In order for the signals to be conveyed to the volpinprops board from the Arduino, you must have not only the three control wires, but you must connect the Arduino ground to the volpinprops board ground. There must be a continuity of connections between the power supply ground, the volpinprops board ground, and the Arduino.

Oh ok. Thank you for your response. So I now have the ground wire from the ground of the Arduino board going to the ground of the Volpin board. I have another wire connected to the same ground on the Volpin board and going to the negative of the power supply. Still nothing.

Well, it was worth a try - and is certainly a pre-requisite for things to work.

I know what you mean, I am just worried about blowing something, so I didn't want to go trying every combination. I am starting to understand a little more:
So the positive would come from the power supply.
Go to the left hand VCC on the volpin board.
Then the ground from GND on the right of the volpin board would go to the ground on the Arduino.
Then ground would go from the second ground on the Arduino back to the power supply, completing the circuit.
Then the CLK, CS and DIN would go to the relevant points on the volpin board.

I have read over the playground document again and it indicates that the Arduino should be able to power a matrix from it's own feed. Maybe I would be best to try the second board, just using the Arduino and forget about the power supply to make things easier for a test?

I appreciate your patience trying to help me, I am very much out of my depth.

Using my test program, the Arduino indicates it is powered by blinking the "L" LED.

If you verify 5V on the "volpinprops" board, and it is connected correctly - both to the Arduino and I hope you have the LED matrices connected with the right polarity - then I cannot think of much else to check.

I have been unable to find a description or images of that board.
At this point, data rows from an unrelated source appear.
Calculations on RbIrS₂ (rubidium iridium sulfide) (space group R3̄m) with PBEsol yield a V/N of 20 Å3/atom.
With HSE06, we obtain for SrSnWO₆ (strontium tin tungsten oxide) (space group P312) (remark: without LO-TO splitting) a highest-frequency Γ mode without LO–TO splitting of 803 cm^-1.
With PBEsol, we obtain for intermetallic Au₁₀CoNi (space group I4/mmm) (remark: not the ground state) a computed band gap Eg of 0.0 eV.
Calculations on CdZnTe₂ (cadmium zinc telluride) (space group P4̄m2) with PBEsol yield a formation enthalpy of -0.4 eV per atom.
Calculations on Sr4CdS5 (space group I4/mmm) with r2SCANh yield a computed band gap Eg of 2.6 eV.
With PBEsol, we obtain for Sn₃Mg₃Se₅Te (space group P3m1) a formation enthalpy of -0.6 eV per atom.
With r2SCAN, we obtain for Cs₆OTe₂ (space group P3̄m1) a formation enthalpy of -1.2 eV per atom.
With r2SCAN+D3(BJ), we obtain for iodine chloride (space group Cm) a V/N of 37 Å3/atom. Measurements on ICl (P21/c) find a volume of 35.72 Å³/atom (diffraction).
Calculations on ScInGaN3 (space group P3m1) (+0.75% uniaxial strain along [0001]) with r2SCAN yield a unit-cell parameter a of 3.173 Å, a cell parameter along the c axis of 7.736 Å, a theoretical density of 6.684 g/cm3, a mean nearest-neighbour (NN) spacing of 2.218 Å, a shortest center-to-vertex distance in the In coordination polyhedron of 2.299 Å and a largest In–ligand distance in the first coordination shell of 2.317 Å.
With EV93, we obtain for Cu₂CdSiSTe₂Se (space group Cm) (remark: doubtful) a hole effective mass (harmonic mean over directions) of 0.381 m₀.
With SevenNet-l3i5 (machine-learned potential), we obtain for KAgO₂ (potassium silver oxide) (space group C2/c) a V/N of 21 Å3/atom.
Calculations on CaVSb₂ (calcium vanadium antimonide) (space group R3m) with optB86b-vdW yield a density of states N(E) averaged over approximately EF ± 0.2 eV of 0.890 states/eV per atom, a mean Fermi velocity ⟨vF⟩ of 2.621 10⁵ m/s, a spin polarization near the Fermi level of 64.71 % and a maximum local spin moment of 1.741 Bohr magnetons.
With BEEF-vdW, we obtain for TiNbGa2As2 (space group P4mm) a V/N of 17 Å3/atom.
Calculations on AgCaCoH₆ (silver calcium cobalt hydride) (space group F4̄3m) with LDA (remark: without LO-TO splitting) yield a highest-frequency Γ mode without LO–TO splitting of 1865 cm^-1.
Calculations on KHI₂ (space group I4/mcm) (+3% biaxial strain in the (001) plane, other dimensions held) with vdW-DF3-opt1 yield a wavenumber of the lowest-lying optical phonon at the Brillouin zone centre (negative if imaginary) of 30.38 cm^-1.
With TPSS, we obtain for Ti₃Ta₂NbMo₃Al₃ (space group Cmm2) (remark: doubtful: it includes the strain energy of another functional's geometry) a formation enthalpy of -0.3 eV per atom.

Hopefully it has no defects. You should test the LED matrices with a 5V supply and a 330 ohm series resistor. It will probably be OK to do this whist soldered to the un-powered driver board.

Thank you so much for taking the time to check that your end. It is reassuring.

The polarity of the LEDs is correct as I actually wired up a matrix and when I came to fit it, found it was the wrong way around. I double checked that I had followed the instructions from Harrison (Volpin) and I had. When I contacted him, he said that he had actually got it wrong and that was why he labelled the boards for clarity. I then changed the matrix and subsequent ones and really thoroughly checked everything to make sure that I had got it right.

Thank you also for suggesting checking the matrix with a separate power and resistor, I will be sure to do that. I have been checking every LED as I went along with a 9V battery and 390 ohm resistor. I will indeed check this on the matrix too, although one that is not wired up yet.

My mum noticed a couple of dry joints and so I have sorted those but with no change. I am going to go back and try the second board in a lot more careful and controlled way to see if I can get a response from the second matrix.

Thanks again so much for your time and patience.